Nomura is a global financial service that services the needs of individuals, institutions, corporations and governments through its three business divisions: Retail, Investment Management and Wholesale (Global Markets and Investment Banking). The group has an integrated network spanning approximately 30 countries and regions alongside credit ratings of BBB+/A-/Baa1 by (S&P/Fitch/Moody’s).

 

Nomura’s 1H2023 Net revenue has increased by 16% YoY due to stronger performances across all divisions. (Retail: Number of flow business clients significantly higher than last year and flow revenues grew further following realignment of teams to better respond to client needs; Investment Management: Net inflows lifted AuM to record high of ¥76.5trn; Wholesale: Investment Banking revenues grew 10% QoQ driven by Japan related Equity Capital Market and Advisory transactions). The Group continues to portray its robust financial position as it CET1 ratio stood at 16.2%, while its LCR clocked in at 203.8%.

 

Bond worth the look

NOMURA 5.842% 18 Jan 2028 (USD)

Indicative Price: 100.965

Indicative YTM: 5.574%

 

 

OCBC

Lastly would be OCBC. OCBC is also a Singapore multinational banking and financial services corporation headquartered in OCBC Centre, Singapore with more than 400 branches and offices in Singapore, Malaysia, Indonesia, Vietnam and Thailand, as well as Mainland China, Hong Kong SAR, Macau SAR and Taiwan.
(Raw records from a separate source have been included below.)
Properties predicted by machine learning

[ML-r²SCAN] Cd3UO6 (P21/c): Debye temperature of the mean phonon frequency = 522 K
[ML-r²SCAN+U+rVV10] Cd4FeCu2O7 (Amm2): largest spin moment within a sphere = 3.68 μB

Neural-network predictions (not calculations)

Within ML-HSE06 + spin-orbit coupling, In0.25Ga0.75As0.25P0.75/GaAs on GaP(001) (remark: this method failed a lab check) is found to have a valence band offset ΔEv (positive if lower in the second layer) of -0.38 eV.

formula  space group  case  method  result
Sc3BAu  Cmmm  -  ML-r2SCAN  ρλ product along the best axis 18.5 ×10⁻¹⁶ Ω m²
Ru<sub>4</sub>Cu<sub>8</sub>ZnSc<sub>16</sub>Ca<sub>3</sub>  #38  -  ML-r2SCAN  reflectance at 550 nm 50.0 %
W3Nb2GeMo3  C2  -  ML-r2SCAN  maximum plasma frequency 4.10 eV
Mg<sub>4</sub>Li<sub>20</sub>Na<sub>3</sub>KTe<sub>16</sub>  #60  -  ML-r2SCAN  electron effective mass along [001] 0.43 m0
AlGeS3  C2/m  -  ML-r²SCAN+rVV10  elastic modulus 54 GPa
ZrPd<sub>3</sub> intermetallic  #139  -  ML-r2SCAN  bare Drude plasma energy 4.20 eV
manganese rhenium oxide (Mn<sub>2</sub>ReO<sub>6</sub>)  #136  -  ML-r²SCAN+U  vibrational Helmholtz free energy at 100 K 67.0 meV atom⁻¹
anti-rutile-type Ti<sub>2</sub>N(110)/Pd(111) interface  -  -  ML-r²SCAN+rVV10  interface distance d<sub>int</sub> 1.60 Å
Fe3Ni3Pd2Pt2Rh2  I-4m2  -  ML-r2SCAN  spin polarization of the density of states at the Fermi level -54 %
CuCoAs2O7  P1  -  ML-r²SCAN+U and HSE06  total IR intensity 6906 km/mol
WN2  P63/mmc  at 300 K  ML-r2SCAN  specific-heat-weighted anharmonic phonon linewidth in percent of frequency 0.14
TaNb<sub>5</sub>Bi<sub>2</sub> intermetallic  #115  -  ML-r2SCAN  predicted fundamental gap including spin–orbit effects 0.00 eV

Formula, Method, Unrelaxed work of separation [J/m²]
gold (100)–1L MoSSe (Se side down) interface, ML-r2SCAN+rVV10, 0.7
antimony (0001)–1L h-BN interface, ML-r2SCAN+rVV10, 0.2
# Learned estimates of DFT results for known or invented materials

## PtP2O6 in Pmna, Cl on O's site
ML-HSE06 results
remark: further charges may be stable
(0/-1) defect level above the top of the valence band: 2.41 eV

## Ca₂VIr₃ in Pm
ML-r2SCAN results
incompressibility: 134 GPa

## α-In₂Se₃ monolayer (tetrahedral In down) contacted by Ru (0001)
ML-r2SCAN+rVV10 results
W_ad (unrelaxed): 2.20 J/m2

## KTaO₃/SrSnO₃, pseudomorphic on SrTiO₃(001)
an ML model of a dielectric-dependent hybrid + SOC results
remark: this method failed a lab check
band offset CBM(SrSnO₃) − CBM(KTaO₃): 0.48 eV

## KRbAu₂S₄O₁₆ in C2/c
ML-HSE06 results
optical permittivity ε_opt: 2.67

## Bi2WO6 in P42/mnm
ML-r2SCAN results
shear modulus G: 48.8 GPa

## C40 TaGe₂ (101̄0) contact to rock-salt LiI (100)
ML-r2SCAN+rVV10 with HSE06 band edges results
remark: this method failed a lab check
n-type Schottky barrier height: 2.30 eV

## HgSiO3 in C2/c, (11-1) surface, from the bulk band edges
ML-HSE06 results
ionisation energy: 8.16 eV

## MnAl4V6NiO22 in C2/m
ML-r2SCAN+U results
estimated electronic band gap: 0.76 eV

## Pt₃Mn₂Ir (100) in P4/mmm
ML-r2SCAN results
work function φ: 4.55 eV

## Ba₂Ga₆O₁₁ in Pnnm, substitutional nickel impurity at the gallium site (Ni_Ga)
ML-HSE06 results
remark: further charges may be stable
(+1/0) defect level above the top of the valence band: 0.61 eV

## S₅H₄FeN₂O₅ in P2₁
ML-HSE06 results
optical permittivity ε_opt: 3.30

## MgIn₅Ga in P4/mmm
ML-r2SCAN results
incompressibility: 44.1 GPa

## Mg₄TeSe₃ in P4̄3m, tellurium-on-magnesium antisite defect (Te_Mg)
ML-DD-RSH-CAM results
remark: further charges may be stable
(0/-1) defect level above the top of the valence band: 2.77 eV

## CeCuC₂ (111) in Amm2
an ML model of the study of adsorption in HSE06 (starting from r2SCAN's structures) results
energy of adsorption of CH₃ from the Heyd–Scuseria–Ernzerhof (HSE06) functional: -0.09 eV

## Ta₂Al₃V₃W₁₀ in P4/mmm
ML-r2SCAN results
ΔE_f: -0.06 eV/atom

Learned estimates of DFT results for materials that may not exist (not first-principles results)

When rhombohedral SnNi8Ca3 (R3m, no. 160) is calculated with ML-r2SCAN, the intrinsic resistivity at 300 K is 45 uOhm cm. We ran ML-r2SCAN on hexagonal Ga2Rh3Y (P6/mmm, no. 191) and found that its intrinsic resistivity at 300 K is 23 uOhm cm. We ran ML-PBEsol+SOC on hexagonal InTa2C (P6_3/mmc, no. 194) and found that its intrinsic resistivity at 300 K is 19 uOhm cm. When orthorhombic Co4ScSi (Cmmm, no. 65) is calculated with ML-r2SCAN, the intrinsic resistivity at 300 K is 28 uOhm cm.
Estimates, from a fitted model

For each compound: ML-estimated bandgap [eV]; ML-estimated shear modulus μ [GPa]; ML-estimated volume per atom [Å³]
PtBi$_4$O$_{6.44}$S$_{0.56}$ 1.38 28.8 16.31
SmZn2GaTe5 0.99 19.8 29.3
Pb0.9SeSr0.1 (Fm-3m) 0.42 26.2 29.0
CsCoCuS$_3$ 1.09 15.0 23.8
Li2HfTeS6 2.01 21.2 20.9
K$_2$SnIn$_{0.5}$As$_{1.5}$S$_6$ 2.02 12.1 26.2
KRb2VSe4 1.81 6.7 33.4
B$_{0.85}$Ga$_{0.15}$Br$_3$ 4.19 4.05 30.7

OCBC has a credit ratings of AA-/AA-/Aa1 by (S&P/Fitch/Moody’s).

 

For OCBC’s 3Q2023, its Total Income has grown 13% YoY underpinned by record net interest income (+17%) and growth in non-interest income (+4%). The group’s net profit has also rose by 21% from the previous year to S$1.81 billion. Operating expenses were S$1.34 billion, 5% higher than the prior year, on the back of continued investments in the Group’s people and technology. The Group maintained its sound capital position with its CET1 ratio edging 0.4% higher from the previous year to 14.8% in its 3Q2023 while maintaining its Leverage ratio unchanged at 6.8% similar to prior year.

 

Bond worth the look

OCBCSP 4.602% 15 Jun 2032 (USD)

Indicative Price: 97.582

Indicative YTM: 5.365%

Reset Date: 15 Jun 2027

Reset Rate: prevailing 5 year US Treasury + Initial Spread (1.575%)

(No step-up)

 

 

Overall, for investors who have a slightly larger risk appetite and is keen on looking at financial institution USD-denominated bond that yield above 5% range. These could be some considerations to look at to secure those rates at the moment.